Price discrimination by a supplier is permitted under the antitrust laws, subject to some limitations. Price discrimination is legal so long as it is conducted unilaterally by the supplier and not as part of a conspiracy in restraint of trade. Such discrimination is legal where the supplier is not abusing a dominant market position (under European Union competition law) or abusing a monopoly power (under U.S. antitrust laws). Such discrimination is legal under the Robinson-Patman Act where there is no sale of goods, but only of services.
The “Look Back” Clause
So how can the enterprise customer assure itself that it is not suffering from price discrimination? An analogue of the “most favored nation” (“MFN”) clause in intergovernmental treaties of friendship, commerce and navigation for over two centuries, the “most favored customer” (“MFC”) clause defuses this discrimination by giving a second look. If the contract price is higher than what the service provider charges to other enterprise customers, the look-back should result in a discount or rebate. The “look back” clause measures the price discrimination as of the date of the contract.

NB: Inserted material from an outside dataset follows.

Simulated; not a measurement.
{"formula": "In4Se5S", "space_group": "C2/m", "property": "phonon spectrum", "method": {"name": "harmonic phonons by finite displacements in r²SCAN+rVV10", "program": "Our DFT code for the forces and phonopy 4.13 for the interpolation, with our own scripts for the force constants and sums", "known_error": "In our tests of r²SCAN, 11 of 136 crystals with a measured structure had an imaginary mode, and in 7 crystals whose lowest mode was at 20i to 73i cm⁻¹, VASP's lay within 9 cm⁻¹ of it."}, "notes": ["The force constants are from frozen waves at 6 distinct wavevectors, on a superlattice that is at least 7 Å across.", "The electrons are smeared by 0.15 eV, which weakens any anomaly that comes from the Fermi surface.", "The zone's boundary is listed only where a wave doubles the cell.", "In a metal an imaginary mode can depend on the functional: in our test on a compound without moments, one of about 70i cm⁻¹ in r²SCAN was a real 75 in PBEsol.", "The k-points can move a metal's low modes far: in our tests a denser mesh raised one by half in one metal, and made a large imaginary one real in another.", "The dispersion's lines are in the reciprocal axes of the conventional cell, and run from Γ up to the wave that doubles the primitive cell. A point with * is interpolated, which is least sure for the lowest branches, and can make a real mode imaginary. On a superlattice under 10 Å across, a low mode with * can be off by half or more, as one was in our test of HfVGe.", "A negative frequency is an imaginary one.", "Wavevectors q are in the reciprocal axes of the conventional cell."], "caution": "Some of these results are doubtful; see the notes after them.", "values": {"has_imaginary_modes": true, "most_imaginary_frequency_cm-1": -46, "most_imaginary_at": "q = (1, 0, 1/2)", "highest_frequency_cm-1": 233, "optical_frequencies_at_gamma_cm-1": [-41, 25, 25, 46, 47, 70, 85, 86, 88, 94, 98, 109, 122, 131, 141, 153, 158, 165, 169, 171, 180, 185, 198, 202, 212, 215, 226], "frequencies_at_zone_boundary_cm-1": {"q = (1, 0, 1/2)": [-46, 28, 33, 37, 42, 48, 60, 62, 74, 80, 83, 91, 92, 110, 119, 122, 126, 132, 148, 161, 163, 167, 171, 184, 196, 203, 217, 221, 225, 233], "q = (0, 0, 1/2)": [-45, 31, 32, 38, 41, 43, 49, 56, 74, 82, 88, 91, 93, 105, 117, 122, 124, 149, 159, 163, 163, 165, 175, 186, 192, 202, 205, 213, 226, 230], "q = (1/2, 1/2, 1/2)": [-38, 51, 54, 58, 62, 66, 74, 74, 82, 99, 106, 111, 112, 124, 128, 134, 138, 146, 154, 165, 166, 185, 192, 192, 193, 195, 206, 209, 211, 222], "q = (1, 0, 0)": [-37, 21, 21, 28, 30, 38, 47, 65, 76, 79, 85, 87, 93, 96, 121, 132, 135, 141, 151, 162, 163, 165, 172, 181, 189, 193, 215, 217, 230, 233], "q = (1/2, 1/2, 0)": [-34, 40, 50, 52, 58, 64, 70, 76, 82, 89, 98, 117, 121, 126, 129, 138, 148, 148, 158, 161, 167, 171, 185, 195, 196, 198, 208, 211, 213, 223]}, "dispersion_cm-1": {"(ζ, 0, 0)": {"ζ = 0": [-41, 0, 0, 0, 25, 25, 46, 47, 70, 85, 86, 88, 94, 98, 109, 122, 131, 141, 153, 158, 165, 169, 171, 180, 185, 198, 202, 212, 215, 226], "ζ = 1/2*": [-39, 17, 17, 23, 26, 40, 44, 47, 67, 86, 88, 94, 95, 100, 117, 121, 131, 141, 154, 159, 164, 170, 171, 176, 187, 194, 208, 219, 222, 229], "ζ = 1": [-37, 21, 21, 28, 30, 38, 47, 65, 76, 79, 85, 87, 93, 96, 121, 132, 135, 141, 151, 162, 163, 165, 172, 181, 189, 193, 215, 217, 230, 233]}, "(0, ζ, 0)": {"ζ = 0": [-41, 0, 0, 0, 25, 25, 46, 47, 70, 85, 86, 88, 94, 98, 109, 122, 131, 141, 153, 158, 165, 169, 171, 180, 185, 198, 202, 212, 215, 226], "ζ = 1/2*": [-34, 45, 50, 51, 53, 65, 68, 75, 82, 87, 106, 116, 121, 126, 131, 136, 142, 154, 155, 164, 165, 171, 185, 194, 196, 198, 209, 209, 213, 224], "ζ = 1": [-37, 21, 21, 28, 30, 38, 47, 65, 76, 79, 85, 87, 93, 96, 121, 132, 135, 141, 151, 162, 163, 165, 172, 181, 189, 193, 215, 217, 230, 233]}, "(0, 0, ζ)": {"ζ = 0": [-41, 0, 0, 0, 25, 25, 46, 47, 70, 85, 86, 88, 94, 98, 109, 122, 131, 141, 153, 158, 165, 169, 171, 180, 185, 198, 202, 212, 215, 226], "ζ = 1/4*": [-43, 20, 21, 31, 34, 45, 46, 51, 72, 81, 88, 89, 90, 103, 110, 122, 136, 145, 156, 161, 164, 168, 170, 182, 186, 197, 204, 212, 224, 227], "ζ = 1/2": [-45, 31, 32, 38, 41, 43, 49, 56, 74, 82, 88, 91, 93, 105, 117, 122, 124, 149, 159, 163, 163, 165, 175, 186, 192, 202, 205, 213, 226, 230]}}, "density_of_states": {"bin_width_cm-1": 20, "percent_of_modes": [1, 5, 9, 10, 8, 8, 11, 9, 9, 12, 10, 3], "percent_imaginary": 3.8}, "mean_frequency_cm-1": null, "zero_point_energy_meV_per_atom": null, "vibrational_entropy_J_per_K_mol_atoms": null, "isochoric_heat_capacity_J_per_K_mol_atoms": null}, "structure": {"cell": {"a": 16.922, "b": 3.912, "c": 7.914, "beta": 106.48}, "sites": [["In", "4i", 0.1716, 0, 0.6199], ["In", "4i", 0.4952, 0, 0.2397], ["Se", "2a", 0, 0, 0], ["Se", "4i", 0.3334, 0, 0.1505], ["Se", "4i", 0.3399, 0, 0.6305], ["S", "2c", 0, 0, 0.5]], "relaxed_in": "r²SCAN+rVV10", "starting_structure": "a calculated one from the Alexandria database"}, "ground_state": {"method": "r²SCAN+rVV10", "program": "our DFT code", "energy_above_hull_meV_per_atom": 65, "magnetic_order": "none"}, "notes_on_the_results": {"notes": ["The imaginary modes weren't calculated again with more k-points, although too few can make one where the bands are steep.", "There are imaginary modes at 6 of the 6 wavevectors that were calculated. The lowest calculated mode is 46i cm⁻¹ at q = (1, 0, 1/2). It has 98% of its kinetic energy on Se, and moves the atoms mostly along a. Se moves furthest. So the crystal, as calculated, would distort at 0 K, unless zero-point motion prevents it. Heat can make such a structure stable, which harmonic phonons can't show.", "The sums over the modes don't count as values, since they need every mode to be real. With every imaginary mode, which is 3.8% of all, taken as a real one of the same size, the sums over the zone give a mean frequency of 126 cm⁻¹, a zero-point energy of 23.5 meV per atom, and at 298 K an entropy of 41.7 and a heat capacity of 24.0 J/(K·mol of atoms).", "It's calculated as a metal, without LO–TO splitting, so if the real crystal has a gap, the top of each band of modes may be too low.", "The remaining notes are on the crystal's structure and ground state.", "The ground state's bands, in r²SCAN+rVV10, touch or overlap only slightly, and that functional can close a real gap."]}, "run_times": {"this_property": ["Our DFT code, r²SCAN+rVV10 single point, 90 runs: from 14 s (10 atoms, 288 k-points) to 64 s (20 atoms, 144 k-points) on 16 vCPUs, summing to 70 min.", "phonopy, phonon spectrum and thermal properties from given force constants (10 atoms): 2 s on 4 vCPUs (AMD EPYC).", "phonopy, phonon density of states from given force constants (10 atoms): 1 s on 4 vCPUs (AMD EPYC).", "phonopy, phonon dispersion from given force constants (10 atoms): 2 s on 4 vCPUs (AMD EPYC).", "Together these used 19 vCPU-hours."]}}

The Future Discrimination Clause
The “future discrimination” clause looks not only at the date of the contract, but any future time during the contract term. At this point, the fairness of the “MFC” clause encounters disparities in contract terms or market conditions between the contract date and the future date. Those terms might involve different risk allocations, different locations and different conditions of service.
MFC clauses therefore need careful discussion as to suitability and terms.